While $222 million spent by Michigan businesses each year to address high school graduates' lack of basic skills may seem like a high estimate, it is probably far lower than the true cost. As mentioned above, businesses purchase technology to make up for the lack of basic skills among workers in ways that even the employers do not fully recognize. Things as trivial as "spell-check" on word-processing programs or inventory control information systems are purchased at least in part to compensate for the inability of workers to perform similar functions without the technology. Employers' reports of expenditures on technology for this purpose are therefore likely to be grossly understated.
In addition, many businesses suffer because they cannot or do not provide employees with remedial education. It is clear from the survey comments that many businesses simply endure what they must with workers lacking basic skills, without teaching those workers and without purchasing technology to substitute. This imposes a significant cost on businesses in the form of lowered productivity. A reasonable estimate of the costs of the lack of basic skills among Michiganians out of high school ought to include the cost of this lost productivity.
In Strategy 2, we attempt to come up with a way to measure how much Michigan employers either spend to address the lack of skills among workers or lose in productivity as a result of those unremediated workers. In doing so, the impossibility of isolating exactly how many workers in how many different jobs lack basic skills, the myriad possible work-related consequences of this lack, and their various impact on productivity, forces us to make some key assumptions. In the absence of an exact measure, the next best option is to discover the most easily comparable and also quantifiable value that could conceivably substitute for the exact, per-year value of lost productivity.

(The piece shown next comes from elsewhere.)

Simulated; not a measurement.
{"material": "amorphous Sc₀.₉Zr₀.₁O₁.₅₅ on Si", "family": "amorphous insulators on silicon, germanium and other cubic channels", "design": {"channel": "Si", "host": "Sc", "guest": "Zr", "share": 0.1, "nitrogen": 0}, "what": "one cell of amorphous Sc₀.₉Zr₀.₁O₁.₅₅", "formula": "Sc36Zr4O62", "method": "Quenched from the melt with the learned potential PET-MAD, which also gave the vibrations, and relaxed with its cell in r²SCAN (our DFT code). The gap with vibrations is from one snapshot, so its difference from the gap at rest is noisy. A gap is at Γ. It passes over one filled level for every 20 anions, and up to as many empty ones that are spread over fewer than ten atoms. The optical permittivity is from r²SCAN in VASP.", "check_against_measurements": {"summary": "This method failed its check, against internal photoemission from one group on 12 channels and photoemission from seven groups on silicon. Between channels, a change in the insulator's conduction edge over the channel's valence edge was 0.68 eV off (root mean square), where 0.5 was allowed and predicting no change gives 0.70. A change of insulator was 0.69 eV off for electrons, against 0.64, and 0.87 for holes, against 0.92. Without silica, both were about twice as far off as predicting no change. Against internal photoemission, the conduction edges of insulators other than silica lay 0.5 eV too low on silicon, on average, and 0.5 eV too high on germanium. Barriers for holes were 0.7 eV too high on average, and Al₂O₃'s and HfO₂'s on silicon 0.9 to 2.3 eV too high. Nine of the alloy channels weren't compared, SiGe among them. The channel's gap, which the barrier for electrons subtracts, is unchecked, as are the density, the permittivity and the bonds.", "properties": {}}, "caveats": ["By our own rule, a cell is partly crystallised if its cations' strongest Bragg peak is over half a perfect crystal's. Glassy ones have 0.15 to 0.4 of it, and some lie between.", "The hybrid's gaps of these glasses can miss those of real films by about 2 eV either way. Silica's is 9.9 eV against a measured 8.9 (Afanas'ev and Stesmans, 2000)."], "quench_ps": 13.8, "partly_crystallised": false, "gap_ev": {"r2scan": 4.045, "hse06": 5.22, "dielectric_dependent_pbe0": 5.851, "dielectric_dependent_pbe0_with_vibrations": 5.761}, "cations": {"Sc": {"anions_around": 6.111, "median_bond_angstrom": 2.119}, "Zr": {"anions_around": 5.75, "median_bond_angstrom": 2.076}}, "largest_force_left_ev_angstrom": 0.024, "structure_from_learned_potential": {"lattice_angstrom": [[10.95, 0.0, 0.0], [0.0, 10.95, 0.0], [0.0, 0.0, 10.95]], "sites_fractional": [["Sc", 0.8239, 0.4942, 0.0402], ["O", 0.0317, 0.7549, 0.1946], ["Sc", 0.6005, 0.5644, 0.7916], ["Zr", 0.2477, 0.321, 0.6513], ["Sc", 0.8182, 0.072, 0.2952], ["O", 0.0508, 0.7037, 0.4342], ["O", 0.5346, 0.5909, 0.9728], ["Sc", 0.9164, 0.6646, 0.8343], ["O", 0.6968, 0.3584, 0.0362], ["O", 0.8204, 0.4681, 0.2257], ["O", 0.5747, 0.3824, 0.7992], ["Sc", 0.2063, 0.5959, 0.3776], ["O", 0.6369, 0.149, 0.211], ["O", 0.8881, 0.0954, 0.4622], ["O", 0.5775, 0.7636, 0.4542], ["Sc", 0.2057, 0.5922, 0.8425], ["Sc", 0.3291, 0.9076, 0.135], ["Sc", 0.0137, 0.0843, 0.5937], ["Sc", 0.1515, 0.345, 0.9798], ["Sc", 0.9018, 0.8458, 0.09], ["O", 0.3595, 0.1951, 0.3286], ["Sc", 0.6618, 0.8441, 0.305], ["O", 0.4721, 0.92, 0.2779], ["O", 0.0698, 0.7009, 0.9533], ["Sc", 0.3665, 0.1186, 0.9301], ["O", 0.314, 0.7888, 0.978], ["O", 0.23, 0.0155, 0.0003], ["O", 0.5488, 0.1888, 0.9367], ["Zr", 0.5864, 0.3524, 0.5638], ["Sc", 0.6932, 0.2058, 0.8116], ["O", 0.2858, 0.7397, 0.5235], ["Sc", 0.4029, 0.7907, 0.3908], ["Sc", 0.9556, 0.0727, 0.8656], ["Sc", 0.0656, 0.6435, 0.6108], ["O", 0.5766, 0.8731, 0.9399], ["Zr", 0.5192, 0.3687, 0.9799], ["O", 0.2099, 0.3922, 0.8112], ["Sc", 0.7329, 0.0825, 0.5669], ["Sc", 0.0313, 0.8718, 0.3404], ["O", 0.3435, 0.1823, 0.7385], ["Sc", 0.7082, 0.9102, 0.8053], ["O", 0.1963, 0.9875, 0.2512], ["O", 0.8202, 0.6691, 0.1094], ["Sc", 0.4004, 0.5936, 0.144], ["O", 0.4027, 0.3862, 0.5884], ["O", 0.1513, 0.2039, 0.5417], ["O", 0.8464, 0.8275, 0.3391], ["O", 0.7584, 0.9037, 0.6207], ["Sc", 0.9904, 0.3667, 0.2254], ["Sc", 0.4472, 0.0656, 0.6463], ["O", 0.7674, 0.0702, 0.9241], ["O", 0.0492, 0.5259, 0.2885], ["O", 0.0132, 0.9488, 0.987], ["O", 0.0432, 0.5489, 0.7653], ["O", 0.8883, 0.6914, 0.6544], ["Sc", 0.3243, 0.3217, 0.2052], ["O", 0.8206, 0.8111, 0.9115], ["O", 0.7658, 0.617, 0.4294], ["O", 0.4876, 0.4181, 0.16], ["Sc", 0.2326, 0.0851, 0.4051], ["Sc", 0.1155, 0.6097, 0.1129], ["O", 0.6215, 0.3875, 0.3871], ["O", 0.6193, 0.7458, 0.7402], ["O", 0.5432, 0.1678, 0.5182], ["O", 0.2007, 0.509, 0.554], ["O", 0.297, 0.7314, 0.2372], ["O", 0.6119, 0.062, 0.7284], ["O", 0.3375, 0.2833, 0.0137], ["Sc", 0.516, 0.0903, 0.3439], ["O", 0.6733, 0.005, 0.3988], ["Sc", 0.3838, 0.5776, 0.5839], ["Sc", 0.2271, 0.8878, 0.6233], ["O", 0.5741, 0.6837, 0.2098], ["Sc", 0.6983, 0.3271, 0.2255], ["O", 0.4434, 0.0343, 0.0726], ["Sc", 0.4396, 0.7861, 0.8452], ["O", 0.3576, 0.9864, 0.4997], ["O", 0.1416, 0.2623, 0.1748], ["O", 0.7249, 0.2714, 0.6387], ["Sc", 0.8971, 0.6401, 0.3037], ["O", 0.3655, 0.9256, 0.7518], ["O", 0.4146, 0.5916, 0.4001], ["Sc", 0.6221, 0.0422, 0.0504], ["O", 0.8723, 0.1142, 0.7111], ["O", 0.9588, 0.9981, 0.2082], ["O", 0.1101, 0.9599, 0.4912], ["O", 0.2538, 0.5337, 0.0118], ["Zr", 0.7234, 0.731, 0.5782], ["O", 0.1612, 0.7545, 0.7345], ["O", 0.0081, 0.4527, 0.053], ["Sc", 0.5968, 0.5747, 0.372], ["O", 0.3898, 0.6209, 0.7643], ["O", 0.094, 0.9937, 0.7482], ["Sc", 0.094, 0.0817, 0.1101], ["O", 0.0453, 0.1994, 0.9572], ["O", 0.8619, 0.2401, 0.2472], ["O", 0.2685, 0.4898, 0.2376], ["Sc", 0.6594, 0.732, 0.0385], ["O", 0.7187, 0.9025, 0.1366], ["O", 0.5907, 0.5469, 0.5946], ["Sc", 0.1543, 0.8709, 0.895], ["O", 0.771, 0.5603, 0.8752]]}, "structure_after_r2scan": {"lattice_angstrom": [[10.91, -0.064, 0.008], [-0.064, 10.979, -0.194], [0.008, -0.194, 10.909]], "sites_fractional": [["Sc", 0.8249, 0.4923, 0.0397], ["O", 0.0342, 0.7604, 0.1949], ["Sc", 0.5875, 0.5633, 0.7928], ["Zr", 0.2507, 0.3245, 0.6509], ["Sc", 0.8181, 0.0749, 0.2958], ["O", 0.0504, 0.707, 0.4357], ["O", 0.5274, 0.581, 0.9765], ["Sc", 0.9107, 0.663, 0.8356], ["O", 0.7026, 0.3509, 0.029], ["O", 0.8194, 0.4693, 0.2226], ["O", 0.5737, 0.381, 0.7966], ["Sc", 0.2079, 0.5953, 0.3756], ["O", 0.6399, 0.147, 0.2135], ["O", 0.8908, 0.0909, 0.4644], ["O", 0.5779, 0.7642, 0.4539], ["Sc", 0.2047, 0.5955, 0.8424], ["Sc", 0.3286, 0.9088, 0.1339], ["Sc", 0.0149, 0.0869, 0.5971], ["Sc", 0.1561, 0.3478, 0.9798], ["Sc", 0.9013, 0.8479, 0.0933], ["O", 0.3621, 0.1923, 0.3313], ["Sc", 0.6644, 0.8406, 0.3033], ["O", 0.4726, 0.9164, 0.2744], ["O", 0.0669, 0.7027, 0.9519], ["Sc", 0.3654, 0.1155, 0.9277], ["O", 0.3086, 0.7916, 0.9728], ["O", 0.2292, 0.0164, 0.0018], ["O", 0.5473, 0.1845, 0.9345], ["Zr", 0.5895, 0.3511, 0.5647], ["Sc", 0.6968, 0.2049, 0.8133], ["O", 0.2899, 0.7403, 0.5222], ["Sc", 0.4053, 0.7895, 0.3883], ["Sc", 0.9545, 0.0733, 0.8687], ["Sc", 0.0599, 0.6399, 0.61], ["O", 0.574, 0.8718, 0.9447], ["Zr", 0.5212, 0.3655, 0.979], ["O", 0.2076, 0.3977, 0.8112], ["Sc", 0.7339, 0.0777, 0.5688], ["Sc", 0.0314, 0.8754, 0.343], ["O", 0.3432, 0.1883, 0.7376], ["Sc", 0.7065, 0.9097, 0.8075], ["O", 0.1968, 0.9871, 0.2518], ["O", 0.8232, 0.6694, 0.1105], ["Sc", 0.402, 0.5873, 0.1447], ["O", 0.4048, 0.3897, 0.5856], ["O", 0.1515, 0.2056, 0.5425], ["O", 0.8476, 0.8276, 0.3348], ["O", 0.7589, 0.8996, 0.6237], ["Sc", 0.9925, 0.3688, 0.2211], ["Sc", 0.4475, 0.069, 0.6469], ["O", 0.7658, 0.0684, 0.9248], ["O", 0.0515, 0.5312, 0.282], ["O", 0.0104, 0.9511, 0.9879], ["O", 0.0395, 0.5491, 0.7634], ["O", 0.8819, 0.6855, 0.6569], ["Sc", 0.3296, 0.3157, 0.2074], ["O", 0.8174, 0.8113, 0.9141], ["O", 0.7653, 0.6186, 0.4263], ["O", 0.4966, 0.413, 0.1632], ["Sc", 0.235, 0.0852, 0.408], ["Sc", 0.1154, 0.617, 0.1104], ["O", 0.6261, 0.3851, 0.3881], ["O", 0.6133, 0.7462, 0.7448], ["O", 0.5422, 0.168, 0.5198], ["O", 0.2013, 0.5111, 0.5509], ["O", 0.2953, 0.725, 0.2344], ["O", 0.6129, 0.0591, 0.7274], ["O", 0.3382, 0.2849, 0.0115], ["Sc", 0.5171, 0.0881, 0.3433], ["O", 0.6735, 0.0045, 0.3989], ["Sc", 0.3854, 0.5788, 0.5791], ["Sc", 0.226, 0.8879, 0.622], ["O", 0.5772, 0.6803, 0.2076], ["Sc", 0.6996, 0.3248, 0.223], ["O", 0.4403, 0.0403, 0.0768], ["Sc", 0.4358, 0.7939, 0.8416], ["O", 0.3586, 0.9848, 0.5001], ["O", 0.1436, 0.2635, 0.1773], ["O", 0.7255, 0.2683, 0.64], ["Sc", 0.8985, 0.6427, 0.3022], ["O", 0.3618, 0.9356, 0.7573], ["O", 0.4173, 0.5912, 0.3952], ["Sc", 0.6206, 0.0395, 0.0513], ["O", 0.8726, 0.1186, 0.715], ["O", 0.9603, 0.0002, 0.2119], ["O", 0.1129, 0.962, 0.4941], ["O", 0.2538, 0.5389, 0.0124], ["Zr", 0.7175, 0.7258, 0.5806], ["O", 0.1599, 0.7546, 0.7315], ["O", 0.0089, 0.4533, 0.05], ["Sc", 0.5986, 0.5693, 0.3642], ["O", 0.389, 0.6227, 0.7631], ["O", 0.0907, 0.9931, 0.7489], ["Sc", 0.0945, 0.0837, 0.1128], ["O", 0.048, 0.2004, 0.9601], ["O", 0.8646, 0.2427, 0.2502], ["O", 0.2737, 0.4816, 0.2385], ["Sc", 0.6637, 0.7251, 0.0301], ["O", 0.7202, 0.9042, 0.1377], ["O", 0.5911, 0.5485, 0.595], ["Sc", 0.1505, 0.873, 0.8932], ["O", 0.7578, 0.57, 0.8858]]}, "run_times": ["r²SCAN and HSE06 on the channel's crystal in our DFT code (8 atoms): 26 s on 16 vCPUs (Intel Xeon).", "melt, quench and vibrations of the glass with PET-MAD, 6 runs (102 atoms): 2,577 to 2,705 s each on 4 vCPUs (AMD EPYC).", "r²SCAN relaxation of the glass in our DFT code, 6 runs (102 atoms): 102 to 229 s each on 16 vCPUs (AMD EPYC, Intel Xeon).", "levels of the glass in our DFT code, once with HSE06 and twice with dielectric-dependent PBE0, 6 runs (102 atoms): 208 to 728 s each on 16 vCPUs (AMD EPYC, Intel Xeon).", "melt and quench of the insulator on the channel with PET-MAD, 10 runs (224 atoms): 572 to 1,196 s each on 16 vCPUs (AMD EPYC, Intel Xeon).", "r²SCAN relaxation of the stack in our DFT code, 10 runs (224 atoms): 102 to 228 s each on 16 vCPUs (AMD EPYC, Intel Xeon)."]}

In this case we chose the per-year cost of remedial training in post-secondary institutions as the closest equivalent to what employers lose because of workers without basic skills.18 That is, we assume that it costs businesses either directly or indirectly an equivalent amount of money to handle a worker lacking in basic skills as it would cost the community colleges or universities to remediate that worker. This is a conservative assumption because it assumes that the cost of providing someone with basic skills is neither a loss nor a gain, but is essentially "a wash."
Second, for the sake of convenience, we assume that everyone who graduates from high school lacking basic skills is successfully remediated by post-secondary institutions and that employers are left having to address the lack of skills among dropouts. This assumption, however, is somewhat at odds with the facts. Some dropouts in fact attend community colleges to receive their GEDs and remedial instruction. But this error is more than compensated for by the fact that not all high school graduates who are in need of remedial education obtain it from community colleges and universities. Only 59 percent of Michigan high school graduates attend a post-secondary institution.19 And, as we have already discussed, only a fraction of those students obtain the remedial services they need. Nevertheless, for the purposes of our estimate, we are assuming that everyone who graduates from high school has basic skills or is covered by the costs we have already calculated for post-secondary institutions. We are assuming that employers have the task of coping only with the lack of basic skills among high school dropouts, an assumption that will yield us a conservative estimate of lost productivity.
Third, we assume that dropouts are in need of as much remediation as the years of high school they missed. A student who dropped out at the end of 10th grade would require the equivalent of two years' worth of remediation or would impose on employers the equivalent of the cost of those two years of remediation. This is also likely to be a conservative assumption in that most students who drop out were already several years behind their peers academically when they did so. Assuming that students who drop out at the end of 10th grade had the basic skills required of a 10th grader is making a generous assumption.
We are able to calculate the cost of remediation per full-time student in post-secondary schoolsthe cost we are assuming is equivalent to the loss of productivity experienced by employers due to employees' lack of basic skillsby taking the total expenditure on remedial education and dividing it by the total number of full-time equivalent (FTE) students participating in those courses. Michigan community colleges, universities, and colleges spend approximately $89 million on remedial education. There are a total of 14,848 FTE students enrolled in remedial courses.20 The average cost of remedial education per FTE student is therefore $6,007 per year of remediation.
Returning to our assumption that Michigan businesses have to address the lack of basic skills only among high school dropouts, we note that there are approximately 29,000 dropouts from Michigan high schools each year.21 On average those dropouts leave high school 2.29 years before they should. If the cost to Michigan business is 2.29 times the cost of one year of remediation ($6,007) and there are 29,000 workers to remediate each year, then the total cost to employers of having workers who lack basic skills is around $400 million each year. In other words, granting our assumptions, employers in Michigan lose $400 million to lost productivity or remedial expenses per year due to employees' lack of basic skills.
Adding the $89 million spent by post-secondary institutions, the total cost of the lack of basic skills in Michigan is around $489 million annually. Simply calculating the costs to Michigan businesses in a different, but still conservative, way increases the total estimated cost of addressing the lack of basic skills in Michigan to nearly a half-billion dollars per year.